The Queen’s Lies: A Novel (An Agents of the Crown Novel, 4)

Written by Oliver Clements
Review by Deborah Cay Wilding

Book four in the author’s Agents of the Crown series finds renowned alchemist and sometime-spy, Dr. John Dee, up to his neck in deceit and double-dealing as a power struggle for the crown of England unfolds. It is 1585. Mary Queen of Scots has been locked up by Elizabeth I for eighteen years when yet another plot to assassinate the English queen is uncovered—leading to more trouble ahead for Mary. Elizabeth’s private secretary, Sir Francis Walsingham, has intercepted correspondence that implicates the Scottish queen, and he would like nothing better than to try her for treason. However, Elizabeth has other concerns, and a devious plan that only gradually becomes clear after she dispatches Dee’s wife with a mysterious court lady to attend Mary. At the same time, Dee is battling danger from all sides before he can join his wife: he is robbed, his plans for a secret weapon are stolen, his home ransacked, his cook murdered, and his son kidnapped.
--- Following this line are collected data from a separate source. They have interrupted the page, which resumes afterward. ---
Calculated properties

According to PBEsol, Hf3Zr3Ga2O2 [Cm] has an average DOS within approximately ±0.4 eV of the Fermi level of 0.540 states/eV per atom and a Zr3GaO–Hf3GaO mixing energy (Cmcm endmembers as reference) of 2.374 meV atom⁻¹.
At the PBEsol level, Cd substituting for Ir in IrAl3 [P63/mmc] (12.5% Cd) shows an average DOS within approximately ±0.4 eV of the Fermi level of 0.304 states/eV per atom.
According to optB88-vdW, L12 Pt3Sn [Pm-3m, No. 221] has an average DOS within approximately ±0.4 eV of the Fermi level of 0.338 states/eV per atom.
According to r2SCAN, the point defect Sn(S) (q = 0) (site 2 of 6) in HfS3SnTe [Cm, No. 8] (24-atom cell) (remark: doubtful: the average over energy may be far from the value at the Fermi level itself, and can even change the other way) has an average DOS within approximately ±0.4 eV of the Fermi level of 0.141 states/eV per atom.
According to r2SCAN, Cu2LaSbSn [Cmme, No. 67] has an average DOS within approximately ±0.4 eV of the Fermi level of 0.194 states/eV per atom.
At the HISS level, V substituting for Nb (site 2 of 2) in NbIr [Pmma] (1 in 12) shows an average DOS within approximately ±0.4 eV of the Fermi level of 0.578 states/eV per atom.
According to r2SCAN+SOC, a vanadium-on-tungsten substitution in C5Nb4W2 [C2, No. 5] (25% V) has an average DOS within approximately ±0.4 eV of the Fermi level of 0.393 states/eV per atom.
At the PBEsol level, Co3ScTi2 [P4/mmm, No. 123] shows an average DOS within approximately ±0.4 eV of the Fermi level of 1.007 states/eV per atom and a largest atomic spin magnetic moment of 0.009 μ_B.
According to r2SCAN, the point defect La(Ca) (q = 0) (site 1 of 2) in Ca3LaSn12 [P4/mmm, No. 123] (32-atom cell) has an average DOS within approximately ±0.4 eV of the Fermi level of 0.441 states/eV per atom.
According to r2SCAN, the point defect Ni(Ti) (12-fold site) in Se4Ti5 [I4/m, No. 87] (1 in 15) has an average DOS within approximately ±0.4 eV of the Fermi level of 0.732 states/eV per atom.
At the LDA level, CrMoTa4 [P4/mmm, No. 123] shows an average DOS within approximately ±0.4 eV of the Fermi level of 1.033 states/eV per atom.
At the r2SCAN level, Pt substituting for Au (site 1 of 2) in Pd12Au3Sb [P4/mmm] (1 in 6) shows an average DOS within approximately ±0.4 eV of the Fermi level of 1.097 states/eV per atom.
La2Ir4Ga3Al (P-4m2); r2SCAN; cell volume per atom 18.9 Å³ per atom
BaBiMgF₇ (P2₁/c); r2SCAN; cell volume per atom 14.7 Å³ per atom
LaBi₇Ti₆O₂₄ (P1); r2SCAN; cell volume per atom 12.9 Å³ per atom
Y₅Pd₂Ga (I4/mcm); r2SCAN; cell volume per atom 25.1 Å³ per atom
SrPd₃P (P4/nmm); r2SCAN; cell volume per atom 18.6 Å³ per atom
NiAu2Zn (P4mm); r2SCAN; cell volume per atom 14.6 Å³ per atom
Au₃Ge₄ (C2/m); r2SCAN; cell volume per atom 20.0 Å³ per atom
La₂MnPt₄Sn₃ (P4̄m2); r2SCAN; cell volume per atom 22.2 Å³ per atom
Ba2SrSnS4 (Imma); r2SCAN+rVV10; cell volume per atom 29.2 Å³ per atom
FePt₅P (P4/mmm); r2SCAN; cell volume per atom 14.9 Å³ per atom
Hf₂PdP₂ (P6₃/mmc); r2SCAN; cell volume per atom 16.9 Å³ per atom
K₂HfZr₂S₆ (C2/m); r2SCAN; cell volume per atom 24.2 Å³ per atom
Li2BiInSe4 (P2/m); r2SCAN; cell volume per atom 23.0 Å³ per atom
Sr₃RhAu (P2₁/c); r2SCAN; cell volume per atom 31.6 Å³ per atom
Na₂OsO₅(O₂) (P2₁); r2SCAN; cell volume per atom 16.5 Å³ per atom
Sm₃TiSb₅ (P6₃/mcm); r2SCAN+rVV10; cell volume per atom 25.8 Å³ per atom [experiment: volume 25.49 Å³/atom (295 K, diffraction)]
BaCa6Mg2 (C2/m); r2SCAN; cell volume per atom 40.5 Å³ per atom
C₁₂H₃₂Au₂Cl₈N₂O₆ (P1̄); r2SCAN+rVV10; cell volume per atom 10.7 Å³ per atom
K₂Sc₂Bi₂S (I4/mmm); r2SCAN+rVV10; cell volume per atom 30.9 Å³ per atom
Ce₅V₂O₁₂ (P1); r2SCAN+U; cell volume per atom 14.0 Å³ per atom
Y₄PdGa₃ (Pmm2); r2SCAN; cell volume per atom 23.5 Å³ per atom
Cs3SrSn2Cl9 (P-3m1); r2SCAN+rVV10; cell volume per atom 34.5 Å³ per atom
PuPb₂ (I4₁/amd); r2SCAN; cell volume per atom 28.9 Å³ per atom
MnFeSn (Cmcm); r2SCAN; cell volume per atom 16.0 Å³ per atom
V₄O₃F₉ (P1); r2SCAN+U; cell volume per atom 12.5 Å³ per atom
RaTiSi₂O₇ (P1̄); r2SCAN; cell volume per atom 13.8 Å³ per atom
LuFe₆Ge₆ (P6/mmm); r2SCAN; cell volume per atom 14.1 Å³ per atom
La₂Cu₅Zn₁₂ (R3̄m); r2SCAN; cell volume per atom 15.6 Å³ per atom
Ba₂CaO₂Cl₂ (I4/mmm); r2SCAN; cell volume per atom 22.6 Å³ per atom
Y2PdSn (Amm2); r2SCAN; cell volume per atom 25.2 Å³ per atom
Cu₈O₇ (I4̄m2); r2SCAN+U; cell volume per atom 11.2 Å³ per atom
Sc₂Ag₃Ga₂ (Cmmm); r2SCAN; cell volume per atom 18.2 Å³ per atom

This Elizabethan-era thriller moves along at a brisk pace with short chapters, shifting points of view and colorful language. Not to mention murder and mayhem on every page, although the author’s lighthearted touch keeps the story from taking itself too seriously. The dilemma facing Elizabeth is woven into the plot with poignant urgency. Namely, the threat that Mary poses needs to be mitigated, but without a public execution that would undermine the very foundation of monarchy—the divine right of kings. So, Dr. Dee to the rescue, in a round-about way. Some of the period details lend The Queen’s Lies a sense of time and place, but this tale is mostly fantasy entertainment and re-imagined history.